The game's main cast is a collection of colorful personalities with its own background story and motives. Take your assistant, the ever-energetic Maya Fey. Maya is sometimes childish, often overshadowed by her sister Mia. She was a spirit medium in-training, but she admitted she rarely trained. She realized she knew nothing about defense and any courtroom proceedings. Even so she tried really best to help Phoenix, and Phoenix know he couldn't lose her. The game being a visual novel means there are more than enough interactions for her and Phoenix to help build their relationship. And this is only one character. Over the game you will learn the characters deeper than you initially know--Detective Dick Gumshoe is more than a loud incompetent detective, and rival prosecutor Edgeworth is more than a jerk.
It's important to note that the game took a comical route in representing itself. The game deals with murder in all cases, but it's surprisingly lighthearted in tone. The courtroom process was not the most accurate depiction of the real one, but it was designed to keep you at the edge of your seat during trial phase. Character designs are exaggerated and comical, each one have a distinctive gimmick. It helps set the game's comedic tone, but more importantly, it helps the player's suspension of disbelief regarding throughout the entire game since it steers away the player's mind from reality.
Some cases and evicences do need a very high suspension to believe. One case, for example, relies on the fact that nobody can cross a road blocked by a fallen tree--something that somebody with a leg can do. Another evidence relies on a character having a bullet in his shoulder for years. Your mileage may vary, but those things (particularly the blocked road) is where I drew the line.

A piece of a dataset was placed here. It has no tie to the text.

{"compound": "BiGa₂InSe₆", "space_group": "C2/c", "method": "ML-r2SCAN+rVV10", "conduction-band effective mass [m0]": 0.37}
{"compound": "CaP₃Rb₃S₁₁Sn", "space_group": "P1̄", "method": "ML-DFT-r2SCAN", "conduction-band effective mass [m0]": 1.65}
{"compound": "LaN₇W₂Y₂", "space_group": "Cmc2₁", "method": "ML-DFT-r2SCAN", "conduction-band effective mass [m0]": 0.88}
{"compound": "SrAgTaO4", "space_group": "Cmcm", "method": "ML-DFT-r2SCAN", "conduction-band effective mass [m0]": 0.52}
{"compound": "Ba₂Br₈CrRb", "space_group": "P2/m", "method": "ML-r2SCAN+U+rVV10", "conduction-band effective mass [m0]": 11.4}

The game is divided by two phases--exploration and trial. In exploration phase, you search the scene of the crime for evidences or talk to people to learn more about the case. It's a fairly straightforward process.
The next phase is the trial phase--and this is when things get a bit more realicomplicated. Your goal is to prove the innocence of the defendant. You do this by pointing out contradictions in the witness' testimony, either by pressing the witness to go into more detail, providing evidence, or both. This might get tricky as the contradiction might be hidden from plain sight. The challenge is to understand the holes in each statement the witness gave and show evidence that contradicts it. It's an exciting mind puzzle, especially combined with the drama that always happened in the courtroom that makes the trial phase unpredictable in terms of twists and turns.
The trial phase is where the game shows its shortcoming. Due to the game being script-based, there's sometimes a disconnect between what you wanted to show with a piece of evidence and what Phoenix did--resulting something you already know, but Phoenix didn't. Or the reverse--you show an evidence to show what you think it is, but Phoenix said another thing. You can theoretically brute force through every statement in testimony using every evidence (and this takes the fun out of the game). You can't skip texts, even previously read ones. You can fast-forward it, but it uses a weird mechanic where you have to hold the next button where you have to read the first two sentences in a conversation with normal speed anyway. Text speed is not configurable, making replays a pain.
This is, however, an inherent shortcoming of the genre. There really is no way to circumvent it other than making an extra effort to handle every situation, and we can't realistically *expect that. One way is to cover this weakness by introducing another strong point--something I hope the sequel have.
The game also sometimes offer choices that doesn't affect the outcome of the trial, nor does it put any weight into Phoenix's character, making the choice a pointless one.
The game lives or die by its writing and translation. But the script, written by Shu Takumi, was great. More applause was given to the translation team, who did a terrific work in a game full of Japanese text and context. The team took the route of translating the jokes and puns into a new one, resulting in "westernized" names ("Ryuichi Naruhodo" into "Phoenix Wright") and puns with names like Wendy Oldbag, Lotta Hart, and Jack Hammer. This is one game that needs such translation. Also the translation was perfect that nothing is lost--remember that something that is lost in translation will make the player feel cheated by the game.
The series is definitely worthy of the praise it gained in the last decade. I haven't played the sequel, but I hope it touches something I really wanted to see--what if the defendant is, for once, guilty?